Lamentations 2:16 - John Gill's Exposition of the Entire Bible

Bible Comments

All thine enemies have opened their mouth against thee,.... Or "widened" x them; stretched them out as far as they could, to reproach, blaspheme, and insult; or, like gaping beasts, to swallow up and devour:

they hiss and gnash their teeth; hiss like serpents, and gnash their teeth in wrath and fury; all expressing their extreme hatred and abhorrence of the Jews, and the delight they took in their ruin and destruction:

they say, we have swallowed [her] up; all her wealth and riches were corns into their hands, and were all their own; as well as they thought these were all their own doings, owing to their wisdom and skill, courage and strength; not seeing and knowing the hand of God in all this.
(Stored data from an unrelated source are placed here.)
O 5.251 5.123 5.157
O 8.742 5.142 5.151
O 12.264 5.141 5.16
O 10.508 8.157 5.153
O 10.508 2.119 5.281
Y 3.503 0.078 6.206
Y 7.002 0.075 6.208
Y 10.51 0.132 6.16
Y 5.252 3.108 6.233
Y 8.797 3.086 6.198
Y 12.221 3.085 6.199
Y 6.994 6.137 6.221
Y 10.507 6.135 6.215
Y 14.02 6.136 6.22
O 5.252 7.173 7.249
O 8.748 7.159 7.25
O 1.781 1.052 7.289
O 5.255 1.072 7.263
O 8.729 1.055 7.283
O 3.502 4.126 7.272
O 7.006 4.127 7.276
O 10.511 4.161 7.314
O 12.264 7.155 7.256
Ag 1.751 0.997 9.338
Ag 5.255 1.036 9.31
Ag 8.767 1.009 9.339
Ag 3.492 4.037 9.317
Ag 7.03 4.034 9.319
Ag 5.235 7.14 9.299
Ag 8.784 7.095 9.297
Ag 12.231 7.096 9.3
Ag 10.504 4.05 9.371
O 12.253 7.033 11.349
O 1.727 0.99 11.406
O 5.259 0.989 11.364
O 8.791 0.991 11.413
O 3.5 3.973 11.379
O 7.028 3.977 11.382
O 8.785 7.027 11.352
O 5.259 7.065 11.362
O 10.515 3.952 11.456
Y 3.51 6.022 12.379
Y 7.011 6.029 12.376
Y 8.771 9.06 12.381
Y 12.259 9.061 12.387

O in place of one Ag atom (Ag17O37Y18, charge +3), loosely relaxed in r2SCAN:
72
Lattice="10.5119 0 0 5.2559 9.1035 0 0 0 12.4079" pbc="T T T"
Y 8.708 3.093 0.019
Y 3.526 6.095 -0.001
Y 5.272 9.044 0.042
O 3.54 2.039 1.037
O 5.277 5.074 1.029
O 12.292 5.09 1.039
O 10.524 8.105 1.043
O 7.008 2.033 1.059
O 8.776 5.089 1.057
O 7.042 8.093 1.058
O 14.014 8.097 1.068
O 10.468 1.943 2.086
Ag 3.714 1.958 3.084
Ag 6.926 1.999 3.101
Ag 5.264 5.071 3.094
Ag 8.759 5.166 3.098
Ag 12.311 5.276 3.086
Ag 13.957 8.036 3.111
Ag 7.098 8.05 3.098
Ag 10.509 8.093 3.105
O 9.755 1.59 3.243
O 10.402 1.947 4.538
O 3.541 2.006 5.127
O 6.99 1.998 5.139
O 8.759 5.073 5.136
O 12.27 5.095 5.128
O 7.024 8.084 5.134
O 13.99 8.082 5.148
O 5.258 5.06 5.158
O 10.511 8.089 5.163
Y 1.815 3.066 6.118
Y 3.505 0.004 6.226
Y 5.264 3.032 6.197
Y 8.719 3.049 6.15
Y 3.507 6.072 6.203
Y 7.013 6.072 6.198
Y 10.516 6.065 6.222
Y 5.255 9.056 6.158
Y 12.26 9.1 6.243
O 1.676 1.076 7.179
O 8.831 1.052 7.218
O 10.531 3.942 7.172
O 3.464 4.017 7.21
O 7.053 4.027 7.227
O 5.262 7.124 7.236
O 5.257 1.021 7.262
O 8.762 7.081 7.255
O 12.271 7.074 7.263
Ag 5.275 1.006 9.306
Ag 1.602 1.105 9.299
Ag 8.915 1.099 9.32
Ag 10.519 3.874 9.291
Ag 3.446 4.014 9.273
Ag 7.08 4.006 9.289
Ag 8.755 7.083 9.3
Ag 12.269 7.1 9.307
Ag 5.26 7.17 9.299
O 3.513 4.06 11.34
O 8.778 7.095 11.347
O 5.281 1.03 11.353
O 1.678 1.081 11.428
O 8.863 1.074 11.433
O 7.065 4.042 11.358
O 10.533 3.96 11.419
O 5.28 7.149 11.369
O 12.289 7.099 11.354
Y 3.524 0.019 12.38
Y 7.022 0.014 12.389
Y 5.28 3.049 12.404
Y 1.872 3.111 12.375
Y 7.033 6.087 12.404
Y 10.532 6.086 12.382

O in place of one Ag atom (Ag17O37Y18, charge -1), loosely relaxed in r2SCAN:
72
Lattice="10.5119 0 0 5.2559 9.1035 0 0 0 12.4079" pbc="T T T"
Y 3.495 0.012 0.013
Y 7.013 0.009 0.009
Y 10.513 6.066 0.011
Y 10.487 0.036 0.184
Y 8.772 3.004 0.185
O 3.516 2.053 1.008
O 5.249 5.06 1.015
O 12.29 5.062 1.008
O 10.51 8.098 1.046
O 6.884 2.013 1.053
O 10.748 2.165 1.142
O 8.753 5.094 1.084
O 13.941 7.999 1.051
O 7.029 8.078 1.085
O 9.575 1.491 1.738
Ag 3.606 2.047 3.073
Ag 6.88 1.996 3.113
Ag 5.266 5.068 3.084
Ag 12.331 5.138 3.073
Ag 8.709 5.177 3.135
Ag 7.078 7.995 3.136
Ag 13.931 8.002 3.112
Ag 10.53 8.107 3.102
O 3.528 2.026 5.137
O 12.278 5.077 5.136
O 7.013 2.025 5.167
O 10.52 2.026 5.246
O 5.284 5.073 5.153
O 8.752 5.078 5.184
O 7.022 8.076 5.184
O 10.527 8.101 5.156
O 14.021 8.097 5.167
Y 12.236 3.019 6.147
Y 3.513 0.01 6.194
Y 7.026 0.011 6.211
Y 10.522 0.054 6.174
Y 5.272 3.045 6.2
Y 8.812 3.015 6.171
Y 3.521 6.078 6.197
Y 10.526 6.073 6.194
Y 7.015 6.075 6.265
O 5.264 1.018 7.241
O 3.513 4.052 7.219
O 12.274 7.084 7.24
O 1.798 1.007 7.268
O 8.747 1.004 7.289
O 7.02 4.039 7.276
O 10.529 4.088 7.266
O 5.254 7.093 7.279
O 8.789 7.097 7.264
Ag 1.767 0.962 9.325
Ag 5.249 0.989 9.292
Ag 7.068 4.023 9.334
Ag 3.521 4.061 9.257
Ag 10.469 4.089 9.324
Ag 5.262 7.143 9.336
Ag 8.786 7.097 9.319
Ag 12.238 7.089 9.291
Ag 8.767 1.024 9.351
O 5.247 0.993 11.341
O 3.51 4.055 11.303
O 12.238 7.093 11.341
O 1.731 0.988 11.384
O 8.795 1.039 11.417
O 7.07 4.031 11.397
O 10.476 4.05 11.384
O 8.764 7.09 11.374
O 5.267 7.153 11.399
Y 1.791 3.063 12.317
Y 5.266 3.039 12.359
Y 7.011 6.077 12.398
Y 14.018 6.084 12.361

These words seem to be the words of the Chaldeans particularly:

certainly this [is] the day that we have looked for; we have found, we have seen [it]: this day of Jerusalem's destruction, which they had long looked for, and earnestly desired; and now it was come; and they had what they so much wished for; and express it with the utmost pleasure. In this verse the order of the alphabet is not observed the letter פ, "pe", being set before the letter ע, "ain", which should be first, according to the constant order of the alphabet; and which was so before the times of Jeremiah, even in David's time, as appears by the ninety ninth Psalm, and others. Grotius thinks it is after the manner of the Chaldeans; but the order of the Hebrew and Chaldee alphabets is the same Dr Lightfoot thinks y the prophet, by this charge, hints at the seventy years that Jerusalem should be desolate, which were now begun; the letter ע, "ain", in numbers, denoting seventy. So Mr. Bedford z, who observes, that the transposition of these letters seems to show the confusion in which the prophet was, when he considered that this captivity should last seventy years. Jarchi a says one is put before the other, because they spoke with their mouths what they saw not with their eyes; "pe" signifying the mouth, and "ain" an eye.

x פצו "dilatant", Junius & Tremellius, Piscator. y Vol. 1. p. 129. z Scripture Chronology, p. 685. a E Talmud Bab. Sanhedrin, fol. 104. 2.

Lamentations 2:16

16 All thine enemies have opened their mouth against thee: they hiss and gnash the teeth: they say, We have swallowed her up: certainly this is the day that we looked for; we have found, we have seen it.